The U.N. and its subsidiaries, as well as an alphabet soup of international organizations, enjoy absolute immunity from civil lawsuits in the U.S.—even for intentional crimes committed under their authority. Congress conferred this immunity in 1945 by passing the International Organizations Immunities Act. The U.N. and similar organizations were supposed to act for the benefit of humanity, and immunity would give them independence and protect them from harassing lawsuits.

Immunity for international organizations is modeled on sovereign immunity, one of the bedrock principles of international law, which bars countries from allowing their courts to hear damages suits against other countries. Yet even with sovereign immunity, Congress established that if other states support or promote the murder or abuse of Americans, the victims or their families should be allowed to recover damages. In the Foreign Sovereign Immunities Act of 1979 (FSIA), Congress stripped states of their immunity for murder, torture and hostage-taking of American citizens, provided that the president designates the country as a “state sponsor of terrorism.” Countries like Iran and North Korea are currently on the list.

No similar exception was made to the immunity of international organizations, because no one thought such agencies would be involved in anything worse than traffic accidents. Congress certainly didn’t contemplate that U.N. agencies would become alter egos for brutal terror groups. The result has been an absurdity: International organizations are created by countries but have far broader immunity than countries do.

In JAM v. International Finance Corp. (2019), the Supreme Court ruled that FSIA’s exceptions to immunity for states can also be read into the 1945 law because Congress didn’t intend for international organizations to enjoy a broader immunity than countries do. But JAM doesn’t help with international-organization-supported terrorism, because it is inconceivable—and perhaps incoherent—for the U.S. to designate an international organization as a “state” sponsor. This is especially true for U.N. agencies, since the U.S. is a member of the U.N.

The nature of such entities’ complicity with terror groups is different from that of states. International organizations typically don’t sponsor such groups, but they may conspire with or assist terrorists, or simply fail to prevent themselves from being infiltrated and directed by them. The right way to reconcile the principles of FSIA with the International Organizations Immunities Act is to amend the latter to allow suits by Americans against organizations that provide material support to designated terror groups.

A bill written by Sen. Ted Cruz currently being circulated in the Senate would do this. The draft bill would give victims—such as the families of the more than 30 U.S. citizens killed by Hamas on Oct. 7—an opportunity to receive the compensation they deserve. But it would also give U.N. leaders—who seem completely to have buried their heads in the sand about the conduct of their agencies in Gaza—an incentive to provide meaningful oversight and control.

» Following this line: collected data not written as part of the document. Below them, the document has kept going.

Relaxed surfaces of CsAcS2 (R-3m)

Miller indices refer to the conventional cell with roughly a = 4.4 Å, c = 24.2 Å. A slab's termination, or an adsorbate's site, needn't be the most stable one. Unless it was free, the lattice is the bulk crystal's, which may come from another functional.

A (0001) slab (4 Ac, 4 Cs and 8 S atoms), relaxed in r2SCAN+rVV10:
16
Lattice="4.4535 0 0 0 7.7137 0 0 0 32.4944" pbc="T T F"
Cs 0 0.085 8.508
S 2.227 6.496 10.588
S 0 2.498 10.708
Ac 0 5.114 12.134
Ac 2.227 1.291 12.29
S 2.227 3.905 13.751
S 0 7.644 13.808
Cs 2.227 6.396 16.24
Cs 0 2.603 16.254
S 2.227 1.355 18.687
S 0 5.094 18.743
Ac 0 7.708 20.204
Ac 2.227 3.886 20.361
S 2.227 6.502 21.786
S 0 2.503 21.907
Cs 2.227 1.2 23.986

A (0001) slab (2 Ac, 2 Cs and 4 S atoms), relaxed in r2SCAN+rVV10 with the first 3 atoms held:
8
Lattice="4.4535 0 0 -2.2267 3.8568 0 0 0 30.0348" pbc="T T F"
Ac 2.227 1.286 12.219
S 0 0 13.788
Cs 0 2.571 16.247
Cs 0 0 8.269
S 0 2.571 10.523
S 2.227 1.286 18.476
Ac 0 0 20.205
S 0 2.571 21.532

A (10-14) slab (5 Ac, 5 Cs and 10 S atoms), relaxed in r2SCAN+rVV10:
20
Lattice="4.4535 0 0 0 9.5584 0 0 0 29.8635" pbc="T T F"
Cs 2.227 3.308 8.258
S 0 6.121 8.316
Ac 2.227 8.009 8.595
S 0 0.504 8.658
S 2.227 8.205 11.48
Ac 0 0.691 11.646
Cs 0 5.421 11.726
S 2.227 2.684 11.901
S 0 0.699 14.656
Ac 2.227 2.704 14.932
Cs 2.227 7.483 14.932
S 0 4.71 15.208
S 2.227 2.724 17.963
Cs 0 9.546 18.137
Ac 0 4.718 18.217
S 2.227 6.762 18.384
S 0 4.905 21.206
Ac 2.227 6.958 21.268
S 0 8.846 21.547
Cs 2.227 2.1 21.606

A (10-17) slab (12 Ac, 12 Cs and 24 S atoms), relaxed in r2SCAN+rVV10:
48
Lattice="8.907 0 0 -2.2267 12.0791 0 0 0 31.8158" pbc="T T F"
Cs 6.681 11.647 8.163
S -0.065 9.338 9.201
S 4.521 9.336 9.2
Ac 2.225 7.44 9.636
Ac 6.684 7.348 9.752
S 0.038 5.474 9.903
S 4.417 5.5 9.918
Cs 2.275 2.91 10.733
Cs 6.627 2.895 10.713
S -0.001 0.315 11.627
S 4.454 0.317 11.761
Ac 0.015 10.405 11.99
Ac 4.439 10.402 11.989
S 2.225 8.38 12.368
S 6.682 8.384 12.449
Cs 0.025 5.76 13.403
Cs 4.429 5.768 13.413
S 2.232 3.161 14.334
S 6.675 3.159 14.281
Ac 4.455 1.147 14.621
Ac -0.001 1.164 14.576
S -0.016 11.229 14.885
S 4.47 11.226 14.885
Cs 2.224 8.612 15.89
Cs 6.683 8.628 15.925
S 0.016 6.012 16.931
S 4.437 6.014 16.931
Ac 2.228 3.997 17.24
Ac 6.679 4.015 17.195
S -0.005 2.001 17.482
S 4.458 2.002 17.535
Cs -0.025 11.481 18.413
Cs 4.478 11.473 18.403
S 2.225 8.857 19.367
S 6.682 8.861 19.447
Ac -0.015 6.835 19.826
Ac 4.468 6.839 19.827
S 6.679 4.845 20.055
S 2.228 4.847 20.189
Cs -0.049 2.252 21.083
Cs 4.507 2.267 21.103
S 4.49 11.741 21.897
S -0.038 11.766 21.913
Ac 2.223 9.893 22.064
Ac 6.682 9.8 22.18
S 0.065 7.902 22.615
S 4.386 7.904 22.615
Cs 2.226 5.593 23.653

A (10-11) slab (8 Ac, 8 Cs and 16 S atoms), relaxed in r2SCAN+rVV10:
32
Lattice="8.4575 0 0 2.3451 8.5927 0 0 0 31.6146" pbc="T T F"
Cs 2.675 8.535 8.128
S 3.184 1.369 9.155
S 4.36 5.809 9.163
Ac 5.177 3.217 10.182
Ac 6.473 7.453 10.241
S 6.516 0.576 11.024
S 7.577 4.805 11.133
Cs 1.124 2.053 11.915
Cs 2.263 6.25 11.908
S 4.265 3.438 12.92
S 5.459 7.757 12.932
Ac 5.449 0.829 13.884
Ac 6.578 5.121 13.917
S 8.856 6.815 14.909
S 7.667 2.525 14.961
Cs 2.339 3.969 15.814
Cs 3.524 8.28 15.801
S 4.308 1.131 16.654
S 5.464 5.434 16.705
Ac 6.527 2.827 17.731
Ac 7.742 7.128 17.698
S 7.711 0.218 18.695
S 8.862 4.492 18.683
Cs 2.394 1.603 19.7
Cs 3.6 5.999 19.707
S 6.743 7.444 20.481
S 5.46 3.081 20.591
Ac 6.799 0.439 21.433
Ac 7.847 4.796 21.374
S 8.791 2.287 22.459
S 9.96 6.44 22.452
Cs 3.187 3.714 23.487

Such a reform would allow the White House to maintain executive control by limiting liability to those organizations that provide support to groups on the official terrorist list. Some will howl that groups like Unrwa also do important humanitarian work, but it isn’t too much to ask of U.N. agencies that they internalize the costs of forming partnerships with designated terror groups and compensate victims.

Some in Congress are now calling to defund Unrwa. That is certainly appropriate, but if that happens, it shouldn’t be the end of the story, especially since it does nothing for American victims. Moreover, defunding by the U.S. isn’t necessarily permanent and other countries can fill the gap. Damage awards, by contrast, present more than a liquidity problem. And if other international organizations provided material support for terrorism, even short of direct participation in attacks, there is no reason they shouldn’t also be forced to pay damages to victims.

Mr. Kontorovich is a professor at George Mason University Scalia Law School and a scholar at the Jerusalem-based Kohelet Policy Forum.